## Task instructions:
Your job is to return every line in the data holding the string "density".

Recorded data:
>>>
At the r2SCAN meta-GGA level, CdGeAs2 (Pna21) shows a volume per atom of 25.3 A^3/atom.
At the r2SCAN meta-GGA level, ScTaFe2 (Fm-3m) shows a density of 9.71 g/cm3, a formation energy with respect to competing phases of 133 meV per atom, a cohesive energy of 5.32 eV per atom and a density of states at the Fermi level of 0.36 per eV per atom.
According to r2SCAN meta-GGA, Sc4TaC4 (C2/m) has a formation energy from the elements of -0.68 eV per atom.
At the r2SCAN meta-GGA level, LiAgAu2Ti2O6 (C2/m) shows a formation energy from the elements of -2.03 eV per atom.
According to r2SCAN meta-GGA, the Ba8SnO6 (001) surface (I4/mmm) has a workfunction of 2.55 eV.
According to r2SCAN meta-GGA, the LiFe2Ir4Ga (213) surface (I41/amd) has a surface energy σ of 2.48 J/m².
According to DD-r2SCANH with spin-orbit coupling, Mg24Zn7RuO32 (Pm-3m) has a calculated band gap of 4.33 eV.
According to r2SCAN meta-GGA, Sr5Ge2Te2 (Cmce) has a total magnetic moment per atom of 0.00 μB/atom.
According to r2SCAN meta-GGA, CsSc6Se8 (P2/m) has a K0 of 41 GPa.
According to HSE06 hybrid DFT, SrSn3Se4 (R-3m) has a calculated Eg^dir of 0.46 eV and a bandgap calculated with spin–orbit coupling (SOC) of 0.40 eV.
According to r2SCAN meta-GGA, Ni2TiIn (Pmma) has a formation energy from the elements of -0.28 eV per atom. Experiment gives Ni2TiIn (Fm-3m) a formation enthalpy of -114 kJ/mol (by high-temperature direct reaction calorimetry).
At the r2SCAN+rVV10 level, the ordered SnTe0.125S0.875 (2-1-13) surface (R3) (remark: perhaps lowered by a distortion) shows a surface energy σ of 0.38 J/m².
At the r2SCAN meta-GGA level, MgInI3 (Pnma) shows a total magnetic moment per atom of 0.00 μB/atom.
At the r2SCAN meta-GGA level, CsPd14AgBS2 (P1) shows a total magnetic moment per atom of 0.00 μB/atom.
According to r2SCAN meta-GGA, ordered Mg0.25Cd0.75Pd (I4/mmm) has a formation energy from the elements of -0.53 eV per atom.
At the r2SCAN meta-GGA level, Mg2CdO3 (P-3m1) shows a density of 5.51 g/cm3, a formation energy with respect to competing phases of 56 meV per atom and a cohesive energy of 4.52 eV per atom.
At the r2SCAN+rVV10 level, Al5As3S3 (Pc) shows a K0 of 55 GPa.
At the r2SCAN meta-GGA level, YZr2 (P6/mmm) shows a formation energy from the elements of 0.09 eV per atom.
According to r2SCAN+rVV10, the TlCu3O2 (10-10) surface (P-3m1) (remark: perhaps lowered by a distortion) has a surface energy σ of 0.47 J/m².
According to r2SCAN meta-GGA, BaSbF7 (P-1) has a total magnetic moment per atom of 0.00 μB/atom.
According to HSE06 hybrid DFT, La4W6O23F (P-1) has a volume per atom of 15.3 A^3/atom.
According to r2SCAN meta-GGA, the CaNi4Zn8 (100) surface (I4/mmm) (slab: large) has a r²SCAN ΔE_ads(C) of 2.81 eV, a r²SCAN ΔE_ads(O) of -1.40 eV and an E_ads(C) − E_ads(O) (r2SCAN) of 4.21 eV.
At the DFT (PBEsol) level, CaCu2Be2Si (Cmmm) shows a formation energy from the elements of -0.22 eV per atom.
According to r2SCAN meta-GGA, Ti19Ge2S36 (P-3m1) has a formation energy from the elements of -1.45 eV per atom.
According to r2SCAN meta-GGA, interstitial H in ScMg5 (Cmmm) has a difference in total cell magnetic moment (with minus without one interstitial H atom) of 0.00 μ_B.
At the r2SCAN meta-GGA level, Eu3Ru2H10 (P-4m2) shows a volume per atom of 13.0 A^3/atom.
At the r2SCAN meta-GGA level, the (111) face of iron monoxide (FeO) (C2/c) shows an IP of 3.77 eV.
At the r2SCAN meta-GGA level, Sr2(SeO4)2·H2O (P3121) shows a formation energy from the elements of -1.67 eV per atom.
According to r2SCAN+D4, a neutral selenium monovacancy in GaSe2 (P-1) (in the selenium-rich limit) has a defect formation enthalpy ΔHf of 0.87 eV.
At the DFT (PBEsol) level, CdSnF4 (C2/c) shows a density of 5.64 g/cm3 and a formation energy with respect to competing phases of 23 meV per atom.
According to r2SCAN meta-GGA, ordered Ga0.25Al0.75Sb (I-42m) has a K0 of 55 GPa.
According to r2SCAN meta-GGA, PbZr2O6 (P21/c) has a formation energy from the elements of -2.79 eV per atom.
<<<
## Response for this exercise:
At the r2SCAN meta-GGA level, ScTaFe2 (Fm-3m) shows a density of 9.71 g/cm3, a formation energy with respect to competing phases of 133 meV per atom, a cohesive energy of 5.32 eV per atom and a density of states at the Fermi level of 0.36 per eV per atom.
At the r2SCAN meta-GGA level, Mg2CdO3 (P-3m1) shows a density of 5.51 g/cm3, a formation energy with respect to competing phases of 56 meV per atom and a cohesive energy of 4.52 eV per atom.
At the DFT (PBEsol) level, CdSnF4 (C2/c) shows a density of 5.64 g/cm3 and a formation energy with respect to competing phases of 23 meV per atom.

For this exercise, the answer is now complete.